Consequently, the problem is reduced to intersecting a line with a sphere.
Note that "Decimal" is used to have higher precision which is important if the distance between two points are a few
meters.
'''
from decimal import Decimal
from math import cos, sin, sqrt
import math
import numpy as np
def intersection(p1, r1_meter, p2, r2_meter):
# p1 = Coordinates of Point 1: latitude, longitude. This serves as the center of circle 1. Ex: (36.110174, -90.953524)
# r1_meter = Radius of circle 1 in meters
# p2 = Coordinates of Point 2: latitude, longitude. This serves as the center of circle 1. Ex: (36.110174, -90.953524)
# r2_meter = Radius of circle 2 in meters
'''
1. Convert (lat, lon) to (x,y,z) geocentric coordinates.
As usual, because we may choose units of measurement in which the earth has a unit radius
'''
x_p1 = Decimal(cos(math.radians(p1[1]))*cos(math.radians(p1[0]))) # x = cos(lon)*cos(lat)
y_p1 = Decimal(sin(math.radians(p1[1]))*cos(math.radians(p1[0]))) # y = sin(lon)*cos(lat)
z_p1 = Decimal(sin(math.radians(p1[0]))) # z = sin(lat)
x1 = (x_p1, y_p1, z_p1)
x_p2 = Decimal(cos(math.radians(p2[1]))*cos(math.radians(p2[0]))) # x = cos(lon)*cos(lat)

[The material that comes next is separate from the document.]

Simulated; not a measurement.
{"formula": "RbCaTiCl6", "space_group": "C2/c", "property": "effective masses", "method": {"name": "r²SCAN+U+rVV10 without spin–orbit coupling or phonons, as the bare bands' conductivity masses, averaged over each edge's carriers at 300 K", "program": "The DFT code and BoltzTraP2 26.3.1"}, "notes": ["A carrier's mass is the harmonic mean over directions.", "The distance to the next band is the least at one k-point, among the states within 0.1 eV of the edge.", "A density-of-states mass is that of one band with both spins which would hold as many carriers.", "The moments are held in their order, which a real crystal may have lost at 300 K. Another order, even of nearly the same energy, can halve or double a heavy mass.", "Values are capped at 50 mₑ. A heavier mass is only rough, and the interpolation's noise can make it far too light.", "These masses can depend strongly on the U, and with the same U two codes differed by a quarter in one of our tests. Real carriers in such a crystal may hop as small polarons, which are left out.", "Coordinates of k are in the reciprocal axes of the conventional cell.", "The remaining notes are on the crystal's structure and ground state.", "In our tests on five chlorides and bromides, the gap in r²SCAN with a U was up to 1.5 eV too narrow.", "r²SCAN+U+rVV10 can choose the wrong magnetic order, or give one to a crystal that really has none.", "A U can give moments to a compound with one d electron that really has none, as it does the metal SrVO₃, and VO₂, whose ions really pair.", "With a U, an order of the d orbitals can distort a crystal far more than it really does."], "caution": "Some of these results are doubtful; see the notes after them.", "structure": {"cell": {"a": 6.797, "b": 11.648, "c": 13.905, "beta": 90.41}, "sites": [["Rb", "4a", 0, 0, 0], ["Ca", "4e", 0, 0.3322, 0.25], ["Ti", "4e", 0, 0.6679, 0.25], ["Cl", "8f", 0.1314, 0.4848, 0.8532], ["Cl", "8f", 0.1636, 0.1938, 0.854], ["Cl", "8f", 0.2074, 0.176, 0.3532]], "relaxed_in": "r²SCAN+U+rVV10 (U = 1.4 eV on Ti)", "starting_structure": "a calculated one from the Alexandria database"}, "values": {"electron_mass_mₑ": 30, "electron_masses_by_direction_mₑ": {"at 2° from the normal to the bc plane": 16, "along b": 42, "at 2° from c": "over 50"}, "electron_density_of_states_mass_mₑ": 9.3, "effective_density_of_conduction_states_at_300_K_per_cm3": 7.2e+20, "conduction_bottom_at": "zone-boundary point k = (0, 1, 0)", "distance_to_the_next_conduction_band_of_its_spin_eV": 0.0, "distance_to_the_conduction_bottom_of_the_other_spin_eV": 0.64, "hole_mass_mₑ": 20, "hole_masses_by_direction_mₑ": {"at 4° from a": 8.6, "along b": 48, "at 4° from the normal to the ab plane": "over 50"}, "hole_density_of_states_mass_mₑ": 7.0, "effective_density_of_valence_states_at_300_K_per_cm3": 4.7e+20, "valence_top_at": "zone-boundary point k = (0, 1, 0)", "distance_to_the_next_valence_band_of_its_spin_eV": 0.0, "distance_to_the_valence_top_of_the_other_spin_eV": 1.87}, "ground_state": {"method": "r²SCAN+U+rVV10", "program": "dft", "energy_above_hull_meV_per_atom": 32, "magnetic_order": "ferromagnetic", "kind_of_order_is_decided_in_this_method": false}, "notes_on_the_results": {"notes": ["Electrons, whose edge lies at the zone-boundary point k = (0, 1, 0): 16.1 mₑ at 2° from the normal to the bc plane, 41.7 along b and 81 at 2° from c, with a harmonic mean of 30.5. Their density-of-states mass, that of one band with both spins which would hold as many carriers as all their valleys do, is 9.34 mₑ. At the edge's own wavevector, the next band of its spin lies 0.02 eV higher. Among the states within 0.1 eV of the edge, that vertical distance falls to zero. The other spin's edge lies about 0.64 eV higher.", "Holes, whose edge lies at the zone-boundary point k = (0, 1, 0): 8.61 mₑ at 4° from a, 48.4 along b and 63 at 4° from the normal to the ab plane, with a harmonic mean of 19.6. Their density-of-states mass, that of one band with both spins which would hold as many carriers as all their valleys do, is 7.03 mₑ. At the edge's own wavevector, the next band of its spin lies 0.04 eV lower. Among the states within 0.1 eV of the edge, that vertical distance falls to zero. The other spin's edge lies about 1.87 eV lower.", "A check of the slopes at some points suggests that the interpolation makes the electrons about 8% too heavy.", "The remaining notes are on the crystal's structure and ground state.", "The crystal's relaxation began in space group P-31c with 18 atoms in the primitive cell, and didn't keep that symmetry.", "The magnetic order is undecided, since the lowest states are too close to rank with confidence."], "on_the_method": {"known_error": "We have no test on magnets or on bands as narrow as its electrons' and holes', whose masses depend strongly on the functional and the U, and whose real carriers often hop as small polarons."}}, "run_times": {"this_property": ["r²SCAN+U+rVV10 single point with band energies, 4 runs (18 atoms, 75 k-points, spin-polarised): from 31 s (bands at 34 k-points) to 2.7 min (bands at 320 k-points) on 16 vCPUs, summing to 4.9 min.", "BoltzTraP2, band interpolation and Boltzmann transport (18 atoms, 6 bands, 46 irreducible k-points): 2 s on 4 vCPUs (AMD EPYC).", "Together these used 78 vCPU-minutes."]}}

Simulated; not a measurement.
{"formula": "EuPd2Si2", "space_group": "I4/mmm", "property": "relaxed structure and ground state", "method": {"name": "r²SCAN", "program": "dft", "in_general": "The crystal is relaxed with density functional theory in a plane-wave PAW code, using r²SCAN, a meta-GGA functional, with spin. DFT starts from a learned potential's guess (PET-MAD or PET-OMat) where that lies near the starting structure, and from the starting structure too where the guess goes far. A few collinear magnetic orders are tried wherever a moment survives, and the relaxation keeps the starting symmetry unless such an order lowers it. All this is at 0 K, for perfectly ordered crystals, without zero-point energy, spin–orbit coupling, a Hubbard U or long-range dispersion forces.", "caveats": ["r²SCAN puts Eu's filled 4f levels too high, which narrows the gap of a compound of divalent Eu or closes it, and its volume can be 5% too small. It also binds trivalent Eu too weakly, by about 0.6 eV for each Eu atom beyond its usual error, in our test against measurement."]}, "notes": ["r²SCAN puts Eu's filled 4f levels too high, which narrows the gap of a compound of divalent Eu or closes it, and its volume can be 5% too small. It also binds trivalent Eu too weakly, by about 0.6 eV for each Eu atom beyond its usual error, in our test against measurement."], "structure": {"cell": {"a": 4.227, "c": 9.949}, "sites": [["Eu", "2a", 0, 0, 0], ["Pd", "4d", 0, 0.5, 0.25], ["Si", "4e", 0, 0, 0.3786]], "relaxed_in": "r²SCAN", "starting_structure": "a calculated one from the Materials Project", "before_relaxation": {"space_group": "I4/mmm", "cell": {"a": 4.237, "c": 9.953}, "sites": [["Eu", "2a", 0, 0, 0], ["Pd", "4d", 0, 0.5, 0.25], ["Si", "4e", 0, 0, 0.3785]]}}, "values": {"volume_Å3_per_atom": 17.78, "density_g_per_cm3": 7.86, "formation_energy_eV_per_atom": -0.851, "cohesive_energy_eV_per_atom": 4.79, "band_gap_eV": 0.0, "magnetic_order": "antiferromagnetic", "net_spin_moment_μB_per_formula_unit": 0.0, "largest_atomic_spin_moment_μB": 6.71}, "notes_on_the_results": {"notes": ["Relaxed EuPd₂Si₂: space group I4/mmm, 5 atoms in the primitive cell, 17.78 Å³ per atom, 7.86 g/cm³", "Neighbours: Eu has 8 Si at 3.22 Å and 8 Pd at 3.26 Å [2 more Si at 3.77 Å]. Pd has 4 Si at 2.47 Å, 4 Pd at 2.99 Å and 4 Eu at 3.26 Å. Si has 1 Si at 2.42 Å, 4 Pd at 2.47 Å and 4 Eu at 3.22 Å [1 more Eu at 3.77 Å].", "Formation energy: −0.851 eV per atom, from distorted bcc Eu (space group Cmme, antiferromagnetic in r²SCAN), fcc Pd (space group Fm-3m, ferromagnetic in r²SCAN, unlike the real metal; the moments lower it by about 10 meV per atom) and Si (space group Fd-3m).", "Magnetism: antiferromagnetic, with no net moment. Spins are parallel out to 4.23 Å, and opposed in all of the Eu–Eu pairs at 5.80 Å and in none at 5.98 Å. The spins form alternating (001) layers, 5.0 Å apart. The moments within atomic spheres, whose radii are about 0.4 of each atom's shortest bond and so grow with it, are Eu ±6.71 μB.", "This is the lowest state found from four collinear starts. On the structure relaxed from parallel spins, rougher runs with fewer k-points give the states these energies in meV per Eu, by the share of Eu–Eu pairs that are opposed: this order (none at 4.24 Å and all at 5.79 Å), −17.2; all at 4.24 Å and half at 5.79 Å, −16.3; half at 4.24 Å and half at 5.79 Å, −5.1; parallel, 0. With each relaxed and with the full k-points, this state lies 19.6 meV per Eu below parallel spins.", "Band gap (r²SCAN): none, so it is a metal. The density of states at the Fermi level, averaged over about 0.1 eV, is 0.75 per eV per atom."]}, "run_times": {"this_calculation": ["r²SCAN single point, 9 runs (spin-polarised): from 7 s (5 atoms, 128 k-points) to 29 s (10 atoms, 486 k-points) on 4 vCPUs (AMD EPYC), summing to 2.0 min.", "r²SCAN single point (10 atoms, 256 k-points, spin-polarised, light settings): 10 s on 16 vCPUs (AMD EPYC).", "r²SCAN relaxation, 2 runs (spin-polarised): 8 s (5 atoms, 512 k-points, 4 steps) and 13 s (10 atoms, 486 k-points, 5 steps) on 16 vCPUs (AMD EPYC).", "r²SCAN single point with band energies (10 atoms, 486 k-points, bands at 126 k-points, spin-polarised): 22 s on 16 vCPUs (Intel Xeon).", "Together these used 22 vCPU-minutes."]}}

y_p2 = Decimal(sin(math.radians(p2[1]))*cos(math.radians(p2[0]))) # y = sin(lon)*cos(lat)
z_p2 = Decimal(sin(math.radians(p2[0]))) # z = sin(lat)
x2 = (x_p2, y_p2, z_p2)
'''
2. Convert the radii r1 and r2 (which are measured along the sphere) to angles along the sphere.

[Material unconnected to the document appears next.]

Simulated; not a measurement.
{"formula": "C8H12Cl4N4Sn", "space_group": "P2_1/c", "property": "orbital make-up of the electronic states", "method": {"name": "r²SCAN+rVV10, with Löwdin's projections of the states", "program": "our DFT code", "known_error": "In our tests on 61 crystals, our DFT code and VASP agreed within 0.05 eV on a centre and 1 point on a share nine times in ten, but another choice of orbitals often changes a share by 10 to 60% of itself, and typically moves a centre by 0.1 eV, or by 0.3 for an early metal's d and 0.7 for a metal's p."}, "notes": ["Our DFT code projects the states on free atoms' orbitals, made orthogonal by Löwdin's method, and our own script averages over energy, so counts and shares are approximate.", "A shell's centre is the mean energy of the middle 80% of its filled states, over all its element's atoms, and its marks are the means around their 10% and 90% points. Its count includes its share of the bonds, so a formally empty shell has one too.", "Energies are from the valence-band top, and states are counted down to −12 eV, or −17 for Sn 5s. A shell may have gaps between its marks, so its centre is a mean and needn't be a level. Weight in a distant band can pull a mark far out, and the centre too.", "The shares of the highest filled and the lowest empty state are means over any states that are degenerate with them. Those within 0.3 eV can differ, since a flatter band nearby can outweigh that state.", "The rest of the states lies in shells that aren't named, such as most elements' outer s, or in no orbital, as between the atoms.", "These states are calculated without spin–orbit coupling, which would split Sn 5p.", "The remaining notes are on the crystal's structure and ground state.", "In a crystal of molecules, the gap in r²SCAN+rVV10 was typically 35 to 45% narrower than by G₀W₀ in our tests."], "caution": "Some of these results are doubtful; see the notes after them.", "structure": {"cell": {"a": 7.044, "b": 14.189, "c": 7.168, "beta": 111.86}, "sites": [["Sn", "2a", 0, 0, 0], ["C", "4e", 0.0182, 0.2382, 0.9953], ["C", "4e", 0.2723, 0.0233, 0.2562], ["C", "4e", 0.2879, 0.6905, 0.5561], ["C", "4e", 0.2932, 0.7133, 0.0617], ["N", "4e", 0.0908, 0.6607, 0.5201], ["N", "4e", 0.0975, 0.6843, 0.0285], ["H", "4e", 0.0479, 0.6163, 0.0194], ["H", "4e", 0.2518, 0.0865, 0.3326], ["H", "4e", 0.2934, 0.5367, 0.8566], ["H", "4e", 0.4156, 0.6634, 0.0886], ["H", "4e", 0.4022, 0.0301, 0.2096], ["H", "4e", 0.4095, 0.6406, 0.5756], ["Cl", "4e", 0.1978, 0.0211, 0.761], ["Cl", "4e", 0.2711, 0.2426, 0.0397]], "relaxed_in": "r²SCAN+rVV10", "starting_structure": "a measured one from the Crystallography Open Database"}, "values": {"filled_shells": {"Sn 5s": {"electrons_per_atom": 1.1, "centre_eV": -6.87, "lower_mark_eV": -12.9, "upper_mark_eV": -3.0}, "Sn 5p": {"electrons_per_atom": 1.3, "centre_eV": -3.19, "lower_mark_eV": -6.3, "upper_mark_eV": -1.9}, "C 2p": {"electrons_per_atom": 2.8, "centre_eV": -4.75, "lower_mark_eV": -9.1, "upper_mark_eV": -0.7}, "N 2p": {"electrons_per_atom": 3.6, "centre_eV": -5.8, "lower_mark_eV": -10.7, "upper_mark_eV": -2.1}, "H 1s": {"electrons_per_atom": 0.6, "centre_eV": -5.9, "lower_mark_eV": -10.5, "upper_mark_eV": -3.6}, "Cl 3p": {"electrons_per_atom": 5.3, "centre_eV": -2.53, "lower_mark_eV": -6.2, "upper_mark_eV": -0.8}}, "shares_within_0.3_eV_of_the_valence_band_top_percent": {"C 2p": 76, "Cl 3p": 17, "N 2p": 7, "the rest": 1}, "shares_within_0.3_eV_of_the_conduction_band_bottom_percent": {"C 2p": 43, "N 2p": 32, "Cl 3p": 7, "Sn 5s": 2, "Sn 5p": 1, "H 1s": 1, "the rest": 13}, "shares_of_the_highest_filled_state_percent": {"C 2p": 75, "Cl 3p": 18, "N 2p": 6, "the rest": 1}, "shares_of_the_lowest_empty_state_percent": {"C 2p": 44, "N 2p": 34, "Cl 3p": 7, "Sn 5p": 2, "H 1s": 1, "the rest": 13}}, "ground_state": {"method": "r²SCAN+rVV10", "program": "our DFT code", "energy_above_hull_meV_per_atom": 279, "magnetic_order": "none"}, "notes_on_the_results": {"notes": ["What a shell has below the lowest energy that is counted, as in the 2s bands of N, O and F, is left out, so its count can be short. That limit may run through a band here, so the marks and centres of N 2p and H 1s may depend on it.", "The remaining notes are on the crystal's structure and ground state.", "Its volume ends 6% smaller than in the measured structure from which it began. The calculation leaves out thermal and zero-point expansion."]}, "run_times": {"this_property": ["Our DFT code, r²SCAN+rVV10 single point with density of states (58 atoms, 48 k-points, 324-point k-mesh for the density of states): 4.5 min on 16 vCPUs (Intel Xeon)."]}}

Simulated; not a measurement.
{"formula": "Cd3As2", "space_group": "I4_1/acd", "property": "relaxed structure and ground state", "method": {"name": "SCAN", "program": "VASP 6.6.1", "in_general": "The crystal is relaxed with density functional theory in VASP, a plane-wave PAW code, using SCAN, a meta-GGA functional, with spin. DFT starts from a learned potential's guess (PET-MAD or PET-OMat) where that lies near the starting structure, and from the starting structure too where the guess goes far. A few collinear magnetic orders are tried wherever a moment survives, and the relaxation keeps the starting symmetry unless such an order lowers it. All this is at 0 K, for perfectly ordered crystals, without zero-point energy, spin–orbit coupling, a Hubbard U or long-range dispersion forces. VASP gives the energies, forces and stresses, and our own optimiser moves the atoms and the cell, with the stress corrected for the finite cutoff."}, "structure": {"origin_choice": 2, "cell": {"a": 12.671, "c": 25.563}, "sites": [["Cd", "32g", 0.1086, 0.1374, 0.3231], ["Cd", "32g", 0.1184, 0.1053, 0.0624], ["Cd", "32g", 0.1176, 0.1107, 0.6983], ["As", "16d", 0, 0.25, 0.2518], ["As", "16e", 0.24, 0, 0.25], ["As", "32g", 0.008, 0.0049, 0.627]], "relaxed_in": "SCAN", "starting_structure": "a measured one from the Crystallography Open Database", "before_relaxation": {"space_group": "I4_1/acd", "origin_choice": 2, "cell": {"a": 12.633, "c": 25.427}, "sites": [["Cd", "32g", 0.1078, 0.1383, 0.3225], ["Cd", "32g", 0.1188, 0.1061, 0.0625], ["Cd", "32g", 0.1196, 0.1105, 0.6975], ["As", "16d", 0, 0.25, 0.2507], ["As", "16e", 0.2392, 0, 0.25], ["As", "32g", 0.0079, 0.004, 0.6268]]}}, "values": {"volume_Å3_per_atom": 25.65, "density_g_per_cm3": 6.31, "formation_energy_eV_per_atom": -0.132, "band_gap_eV": 0.0, "magnetic_order": "none"}, "measured": ["Measured at 100 K: a = 12.633 Å and c = 25.427 Å (Ali et al., Inorganic Chemistry, 2014; COD 4337945). The relaxed volume is 1.1% larger. In the measured cell, the relaxed fractional coordinates put every atom within 0.04 Å of its measured place."], "notes_on_the_results": {"notes": ["Relaxed Cd₃As₂: space group I4_1/acd, 80 atoms in the primitive cell, 25.65 Å³ per atom, 6.31 g/cm³", "Neighbours: Cd1 has 4 As (2 at 2.66, 1 at 2.69 and 1 at 3.05 Å) [CdAs₄ tetrahedron, uneven bonds, angles 100 to 119°]. Cd2 has 4 As at 2.60 to 2.95 Å and 3 Cd (1 at 3.24, 1 at 3.29 and 1 at 3.35 Å) [CdAs₄ tetrahedron, uneven bonds, angles 99 to 123°]. Cd3 has 4 As (3 at 2.64 to 2.68 and 1 at 3.01 Å) and 2 Cd at 3.29 and 3.35 Å [CdAs₄ tetrahedron, uneven bonds, angles 97 to 118°]. As1 has 6 Cd (2 at 2.68, 2 at 2.69 and 2 at 2.88 Å). As2 has 6 Cd (2 at 2.60, 2 at 2.64 and 2 at 3.05 Å). As3 has 6 Cd at 2.63 to 3.01 Å.", "Formation energy: −0.132 eV per atom, from hcp Cd (space group P6_3/mmc) and grey As (space group R-3m).", "Magnetism: no moments. No lower state came from starting with parallel spins.", "Band gap (SCAN): none, or under 0.05 eV, as the valence and conduction bands touch or nearly do. They are at most 0.01 eV apart, and the search goes no further. The density of states at the Fermi level, averaged over about 0.1 eV, is under 0.02 per eV per atom."]}, "run_times": {"this_calculation": ["The learned potential PET-MAD, first guess at the structure, which DFT may not use (80 atoms): 16 s on 4 vCPUs (AMD EPYC).", "VASP, SCAN single point, 3 runs (80 atoms, light settings): from 34 min (16 k-points) to 78 min (16 k-points, spin-polarised) on 16 vCPUs, summing to 2.8 h.", "VASP, SCAN single point (80 atoms, 32 k-points): 88 min on 32 vCPUs (AMD EPYC).", "The learned potential PET-OMat, finite-difference Hessian to precondition DFT's relaxation (80 atoms): 14 s on 4 vCPUs (AMD EPYC).", "VASP, SCAN relaxation (80 atoms, 16 k-points, 4 steps): 2.6 h on 32 vCPUs (AMD EPYC).", "VASP, SCAN single point with band energies (80 atoms, 3×3×3 k-mesh, bands at 34 k-points): 3.0 h on 32 vCPUs (Intel Xeon).", "Together these used 271 vCPU-hours."]}}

By definition, one nautical mile (NM) is 1/60 degree of arc (which is pi/180 * 1/60 = 0.0002908888 radians).
'''
r1 = Decimal(math.radians((r1_meter/1852) / 60)) # r1_meter/1852 converts meter to Nautical mile.
r2 = Decimal(math.radians((r2_meter/1852) / 60))
'''
3. The geodesic circle of radius r1 around x1 is the intersection of the earth's surface with an Euclidean sphere
of radius sin(r1) centered at cos(r1)*x1.
4. The plane determined by the intersection of the sphere of radius sin(r1) around cos(r1)*x1 and the earth's surface
is perpendicular to x1 and passes through the point cos(r1)x1, whence its equation is x.x1 = cos(r1)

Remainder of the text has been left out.